By Amrita Siva, CPA, CA

Yesterday morning, the Senate released a statement that recommended that the Liberal government abandon its new small business tax proposal, or at a minimum delay it until 2019, so that a more detailed study of its impact could be conducted. 

Yesterday afternoon, the Finance Minister plunged ahead with his proposals and released further details on dividend sprinkling shares. He also announced that the passive income rules will be released and effective after the 2018 Federal Budget. 

While the changes come into affect January 1, 2018, the government has given businesses until December 31, 2018 to adjust to these changes before filing their 2018 taxes. The announcement yesterday afternoon was made to clarify the situation around when an individual could receive a dividend from a private corporation and have it taxed at his/her marginal tax rate. 

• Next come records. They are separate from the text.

Computed values

all-amorphous Hf$_{0.5}$Zr$_{0.5}$O$_2$-on-SiO$_2$ stack, Zr atom (bonded to 7 O at 2.03 to 2.80 Å; 4.9 Å into the amorphous Hf0.5Zr0.5O2 from the interface) in a stack by HSE06 ΔSCF (remark: atoms' shifts narrowly missed their lab check; one small model of the interface) => core-level Zr 3d binding-energy shift (relative to the mean line inside the amorphous Hf0.5Zr0.5O2) -0.26 eV
bixbyite indium(III) oxide, zirconium–nitrogen defect pair (Zr$_{In}$–N$_{O}$), charge 0, on the In site with 6 O at 2.13 to 2.23 Å, atom: Zr with 1 N at 2.07 Å and 5 O at 2.09 to 2.24 Å, part of the defect by r²SCAN ΔSCF (remark: such values missed their lab check, which had only other elements) => core-level Zr 3d binding-energy shift (relative to Zr on In's site at charge +1) -0.92 eV, initial-state part of the Zr 3d shift (relative to Zr on In's site at charge +1) -0.76 eV, final-state (screening) part of the Zr 3d shift (relative to Zr on In's site at charge +1) -0.16 eV
monoclinic ZrO2 [P21/c], interstitial H, charge +1, atom: Zr with 7 O at 2.04 to 2.25 Å, 2.7 Å from the defect by PBEsol ΔSCF on r²SCAN geometries (remark: such values missed their lab check, which had only other elements) => core-level Zr 3d binding-energy shift (relative to the perfect crystal) 0.34 eV
monoclinic HZO [Pc], scandium substitutional on hafnium, polar orthorhombic phase, Hf and Zr in alternate (001) planes, charge -1, atom: Zr with 7 O at 2.01 to 2.28 Å, 3.7 Å from the defect by HSE06 ΔSCF on r²SCAN geometries (remark: such values missed their lab check, which had only other elements) => core-level Zr 3d binding-energy shift (relative to the perfect crystal) -0.23 eV
alpha-quartz silica [P3$_2$21], hydrogen–zirconium defect pair (H$_{i}$–Zr$_{Si}$), charge -1, atom: Zr with 1 H at 1.92 Å and 4 O at 1.96 to 2.00 Å, part of the defect by r²SCAN ΔSCF (remark: such values missed their lab check, which had only other elements) => core-level Zr 3d binding-energy shift (relative to Zr on Si's site at charge 0) -1.73 eV, initial-state part of the Zr 3d shift (relative to Zr on Si's site at charge 0) -1.50 eV, final-state (screening) part of the Zr 3d shift (relative to Zr on Si's site at charge 0) -0.23 eV
monoclinic hafnia [P2$_1$/c], oxygen–zirconium defect pair (O$_{i}$–Zr$_{Hf}$), charge +2, atom: Zr with 7 O at 2.05 to 2.41 Å, part of the defect by HSE06 ΔSCF on r²SCAN geometries (remark: such values missed their lab check, which had only other elements) => core-level Zr 3d binding-energy shift (relative to Zr on Hf's site at charge 0) 0.63 eV
ZrO2/SiO2 on Si(001), Zr atom (bonded to 8 O at 2.09 to 2.48 Å; 2.2 Å into the amorphous ZrO2 from the SiO2/ZrO2 interface nearest the channel's upper face) in a stack by PBEsol ΔSCF on HSE06 geometries (remark: atoms' shifts narrowly missed their lab check; one small model of the interface; a final state kept from drawing electrons into an empty level) => core-level Zr 3d binding-energy shift (relative to the mean line inside the amorphous ZrO2) 0.32 eV, initial-state part of the Zr 3d shift (relative to the mean line inside the amorphous ZrO2) 0.32 eV, final-state (screening) part of the Zr 3d shift (relative to the mean line inside the amorphous ZrO2) 0.00 eV
monoclinic ZrO2(001) on amorphous SiO2, Zr atom (bonded to 7 O at 2.06 to 2.25 Å; 6.3 Å into the monoclinic ZrO2 from the interface) in a stack by PBEsol ΔSCF on HSE06 geometries (remark: atoms' shifts narrowly missed their lab check; one small model of the interface) => core-level Zr 3d binding-energy shift (relative to the mean line inside the monoclinic ZrO2) -0.06 eV, initial-state part of the Zr 3d shift (relative to the mean line inside the monoclinic ZrO2) -0.07 eV, final-state (screening) part of the Zr 3d shift (relative to the mean line inside the monoclinic ZrO2) 0.01 eV
metal-insulator-metal stack (amorphous ZrO$_2$, TiN(001) electrodes, O excess of 5.2 atoms/nm²), Zr atom (bonded to 6 O at 1.91 to 2.21 Å; 3.2 Å into the amorphous ZrO2 from the electrode's outer plane) in a stack by PBEsol ΔSCF on r²SCAN geometries (remark: atoms' shifts narrowly missed their lab check; one small model of the interface; the shift's zero is unsure by a few tenths of an eV) => core-level Zr 3d binding-energy shift (relative to the mean line 3 to 5.5 Å from the metal in the amorphous ZrO2) -0.48 eV, initial-state part of the Zr 3d shift (relative to the mean line 3 to 5.5 Å from the metal in the amorphous ZrO2) -0.56 eV, final-state (screening) part of the Zr 3d shift (relative to the mean line 3 to 5.5 Å from the metal in the amorphous ZrO2) 0.08 eV
Pt(111)/a-ZrO$_2$/Pt(111), Zr atom (bonded to 6 O at 1.99 to 2.43 Å and 1 Pt at 3.26 Å; 2.9 Å into the amorphous ZrO2 from the electrode's outer plane) in a stack by PBEsol ΔSCF on r²SCAN geometries (remark: atoms' shifts narrowly missed their lab check; one small model of the interface; the shift's zero is unsure by a few tenths of an eV) => core-level Zr 3d binding-energy shift (relative to the mean line 3 to 5.5 Å from the metal in the amorphous ZrO2) -0.37 eV, initial-state part of the Zr 3d shift (relative to the mean line 3 to 5.5 Å from the metal in the amorphous ZrO2) -0.20 eV, final-state (screening) part of the Zr 3d shift (relative to the mean line 3 to 5.5 Å from the metal in the amorphous ZrO2) -0.17 eV
Hf0.5Zr0.5O2/SiO2 on Si(001), Zr atom (bonded to 7 O at 1.96 to 2.42 Å; 0.3 Å into the amorphous SiO2 from the SiO2/Hf0.5Zr0.5O2 interface nearest the channel's lower face) in a stack by r²SCAN ΔSCF on HSE06 geometries (remark: atoms' shifts narrowly missed their lab check; one small model of the interface; a final state kept from drawing electrons into an empty level; includes this model's interface dipole) => core-level Zr 3d binding-energy shift (relative to the mean line inside the amorphous Hf0.5Zr0.5O2) 0.08 eV
all-amorphous ZrO$_2$-on-Al$_2$O$_3$ stack, Zr atom (bonded to 6 O at 1.97 to 2.25 Å; 6.0 Å into the amorphous ZrO2 from the interface) in a stack by r²SCAN ΔSCF on HSE06 geometries (remark: atoms' shifts narrowly missed their lab check; one small model of the interface) => core-level Zr 3d binding-energy shift (relative to the mean line inside the amorphous ZrO2) -0.14 eV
First-principles data

## interstitial Y in amorphous Si4O5N2, q = 0, mean over supercells
r²SCAN results
remark: a learned potential made the glass; charge or spin leaves the guest in some cells
Bader atomic charge of Y at the TS of the hop: 1.85 e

Income received by those aged 25 and older will be subject to a “reasonable return” test if none of the new specific exclusions apply. Any income that exceeds a “reasonable return” will be taxed at the highest marginal tax rate. A reasonable return will consider what the individual has contributed (labour contributions, capital contributions, risks assumed, previous amounts received and other factors. The government has specifically listed as a contribution “other relevant factors” but has not defined this.). It will also consider what other family members have contributed to the business in comparison. 

Additionally, there will be no additional tax (beyond what they would normally pay) for those that are using their lifetime capital gains exemption on eligible capital gains. 

The following people are not subject to this “reasonable return” test: 

1) The spouse of a business owner where the business owner is aged 65 or over and the business owner has contributed meaningfully to the business; 

2) Adults aged 18 and over who have made a substantial labour contribution (average of 20 hours per week) during the year or during any of the past five years. The government has said that the 5 years do not have to be continuous, or after 2017. Therefore, the rules are currently very broad regarding when specifically or within what time period, if any, the five years pertains to.; 

3) Adults aged 25 and over who own 10% or more (votes and value) of a corporation that earns less than 90% of its income from the provision of services and is not a professional corporation. 

Those between the ages of 18 and 24 who have contributed to the family business with their own capital will also be subject to the “reasonable return” test on that related income. However, if it is an unrelated business, they will be allowed a government regulated rate of return on the capital contributed to the business.